## Problem to work on:
Check each statement against the text on metaphysics below, answering yes if it agrees and no if it doesn't, and quote the deciding words exactly each time. 1. The scientific method has turned out to be the best way to gain knowledge about the universe. 2. Eddington did not realize how immense the universe is. 3. A voltmeter can do without calibration.

## Text passage:
══════
What, then, about metaphysics? I would like to say that good metaphysics is an extension of physics in the direction of plausibility in the light of total science. This is because the scientific method has proved to be the best way of acquiring knowledge about the universe. Sometimes, admittedly, metaphysics strays towards the other end of the plausibility spectrum from physics. But in good metaphysics we should still keep an eye on plausibility in the light of total science.

The etymology of the term “metaphysics” is interesting. There is a good deal of complicated scholarship about it, but near enough the story is that “metaphysics” is so called because it refers to enquiries such as those in which Aristotle engaged in “next to the physics”. In the Physics, Aristotle discussed the natural world and “metaphysics” came to refer to the sorts of problems that Aristotle discussed in his “Next to the physics” — like the next book on the shelf. Eventually this bibliographical classification came to refer to the wider sort of investigations which Aristotle discussed in his “Next to the physics”, and then of course its connotation was extended due to scientific progress.

Perhaps then we could think of good metaphysics as the conjectural end of physics. Commonly this usage is even extended further to really wild theories: I have already mentioned mind-body dualism. Another example may come from Eddington, who was (with Schwartzchild) one of the two outstanding astronomers of the twentieth century. In his popular book The Nature of the Physical World, he remarks that “The whole subject-matter of exact science consists of pointer-readings and similar indications”.2 This is to neglect the fact that an instrument such as an ammeter or voltmeter has to be calibrated and this requires an application of the theory of the instrument. And beyond that, Eddington was himself aware of the immensity of our wonderful universe, and that to reduce it to actual and possible observations is really quite mad.

Of course, Eddington was not only a great astronomer and physicist but a writer of beautiful prose, and so should not here be taken au pied de la lettre. Similarly, we could extend this literary generosity to F. P. Ramsey’s remark, in the Epilogue to his Foundations of Mathematics, that his picture of the world is drawn in perspective: “The foreground is occupied by human beings and not like a model to scale”.3 Charitably interpreted, he is not really implying that astronomy is just a description of a small part of the course of human and possibly animal sensation. Of course that leads to phenomenalism and free-standing contrary-to-fact conditionals. (This got effectively knocked on the head by W. V. Quine’s criticisms of modal logic.4. This phenomenalism is anthropocentric, or at least psychocentric, and is not plausible in the light of total science.
══════
## Material provided:
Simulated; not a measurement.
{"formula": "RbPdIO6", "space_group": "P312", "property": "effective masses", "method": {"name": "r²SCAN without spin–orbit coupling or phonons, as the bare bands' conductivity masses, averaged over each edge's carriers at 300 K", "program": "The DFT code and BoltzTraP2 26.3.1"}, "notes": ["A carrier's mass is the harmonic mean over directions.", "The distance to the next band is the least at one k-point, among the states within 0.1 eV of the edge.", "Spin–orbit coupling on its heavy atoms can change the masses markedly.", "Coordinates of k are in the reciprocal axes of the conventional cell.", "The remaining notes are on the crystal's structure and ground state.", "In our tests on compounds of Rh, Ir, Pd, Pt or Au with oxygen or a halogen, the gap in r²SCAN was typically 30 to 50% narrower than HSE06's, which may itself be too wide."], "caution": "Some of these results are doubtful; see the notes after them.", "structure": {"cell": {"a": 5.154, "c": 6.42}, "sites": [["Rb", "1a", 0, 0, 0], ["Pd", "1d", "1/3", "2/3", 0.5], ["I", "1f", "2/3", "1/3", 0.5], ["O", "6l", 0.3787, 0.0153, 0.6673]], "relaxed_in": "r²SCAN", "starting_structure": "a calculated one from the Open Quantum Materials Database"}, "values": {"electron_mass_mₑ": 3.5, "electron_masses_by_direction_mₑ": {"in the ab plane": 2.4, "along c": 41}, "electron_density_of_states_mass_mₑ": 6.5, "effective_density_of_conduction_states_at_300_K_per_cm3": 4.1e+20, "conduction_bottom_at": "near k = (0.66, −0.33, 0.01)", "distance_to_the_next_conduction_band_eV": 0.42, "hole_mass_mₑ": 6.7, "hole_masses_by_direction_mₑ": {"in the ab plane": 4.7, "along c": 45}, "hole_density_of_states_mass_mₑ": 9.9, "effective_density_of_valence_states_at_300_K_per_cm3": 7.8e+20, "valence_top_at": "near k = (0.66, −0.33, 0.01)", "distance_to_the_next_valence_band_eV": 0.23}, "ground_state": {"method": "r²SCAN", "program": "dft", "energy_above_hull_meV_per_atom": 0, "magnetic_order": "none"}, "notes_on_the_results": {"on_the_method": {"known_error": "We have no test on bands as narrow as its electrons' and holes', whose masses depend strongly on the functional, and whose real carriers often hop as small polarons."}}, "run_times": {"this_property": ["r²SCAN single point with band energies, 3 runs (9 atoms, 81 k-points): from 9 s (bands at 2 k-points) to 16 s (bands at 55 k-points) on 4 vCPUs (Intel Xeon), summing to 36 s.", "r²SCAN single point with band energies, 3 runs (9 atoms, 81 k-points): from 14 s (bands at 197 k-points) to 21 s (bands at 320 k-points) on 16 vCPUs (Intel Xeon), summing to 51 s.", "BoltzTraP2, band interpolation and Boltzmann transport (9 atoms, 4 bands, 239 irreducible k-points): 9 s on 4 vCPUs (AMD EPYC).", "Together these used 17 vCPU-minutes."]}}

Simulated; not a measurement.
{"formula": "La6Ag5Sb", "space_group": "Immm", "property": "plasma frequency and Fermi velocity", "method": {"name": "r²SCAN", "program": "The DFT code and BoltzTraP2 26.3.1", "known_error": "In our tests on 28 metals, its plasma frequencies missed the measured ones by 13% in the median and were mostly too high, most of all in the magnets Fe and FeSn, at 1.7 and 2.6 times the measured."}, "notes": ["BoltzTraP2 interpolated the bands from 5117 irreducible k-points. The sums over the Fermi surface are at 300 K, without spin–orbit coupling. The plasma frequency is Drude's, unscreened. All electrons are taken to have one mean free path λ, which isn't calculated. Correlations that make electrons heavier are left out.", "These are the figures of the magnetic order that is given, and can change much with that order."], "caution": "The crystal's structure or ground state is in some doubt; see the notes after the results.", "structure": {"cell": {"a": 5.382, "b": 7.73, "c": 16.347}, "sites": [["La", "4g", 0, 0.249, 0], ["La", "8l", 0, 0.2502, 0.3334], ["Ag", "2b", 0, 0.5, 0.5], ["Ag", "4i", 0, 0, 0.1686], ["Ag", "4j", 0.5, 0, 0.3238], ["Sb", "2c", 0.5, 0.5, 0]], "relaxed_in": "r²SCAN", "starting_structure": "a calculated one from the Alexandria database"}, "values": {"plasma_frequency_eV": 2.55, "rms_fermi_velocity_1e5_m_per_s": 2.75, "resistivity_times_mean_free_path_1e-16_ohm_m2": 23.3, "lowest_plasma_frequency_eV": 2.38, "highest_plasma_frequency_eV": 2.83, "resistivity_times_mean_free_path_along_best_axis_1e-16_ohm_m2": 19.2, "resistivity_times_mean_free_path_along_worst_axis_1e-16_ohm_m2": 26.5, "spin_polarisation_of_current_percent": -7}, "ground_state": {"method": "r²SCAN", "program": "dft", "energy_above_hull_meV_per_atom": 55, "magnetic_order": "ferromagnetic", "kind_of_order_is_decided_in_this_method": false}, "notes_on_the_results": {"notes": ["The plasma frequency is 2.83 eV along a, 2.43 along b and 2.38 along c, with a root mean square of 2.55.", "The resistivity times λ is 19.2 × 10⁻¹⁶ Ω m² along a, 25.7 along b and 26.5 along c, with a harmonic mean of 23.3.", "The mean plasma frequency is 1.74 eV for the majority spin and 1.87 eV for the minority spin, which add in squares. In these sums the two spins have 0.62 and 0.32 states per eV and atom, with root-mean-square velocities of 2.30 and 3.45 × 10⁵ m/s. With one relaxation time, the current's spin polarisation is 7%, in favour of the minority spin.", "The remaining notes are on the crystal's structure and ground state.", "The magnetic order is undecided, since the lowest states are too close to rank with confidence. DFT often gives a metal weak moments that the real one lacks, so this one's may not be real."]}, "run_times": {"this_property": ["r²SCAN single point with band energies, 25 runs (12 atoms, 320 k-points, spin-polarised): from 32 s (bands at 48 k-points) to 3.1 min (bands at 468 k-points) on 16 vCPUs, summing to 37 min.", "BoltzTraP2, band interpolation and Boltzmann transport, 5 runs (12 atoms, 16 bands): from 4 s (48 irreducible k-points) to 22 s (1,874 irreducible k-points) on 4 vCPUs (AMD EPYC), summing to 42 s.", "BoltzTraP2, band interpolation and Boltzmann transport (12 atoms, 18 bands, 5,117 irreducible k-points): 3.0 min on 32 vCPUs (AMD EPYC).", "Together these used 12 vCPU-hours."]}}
══════
## Task result:
1. Yes: "the scientific method has proved to be the best way of acquiring knowledge about the universe"
2. No: "Eddington was himself aware of the immensity of our wonderful universe"
3. No: "an instrument such as an ammeter or voltmeter has to be calibrated"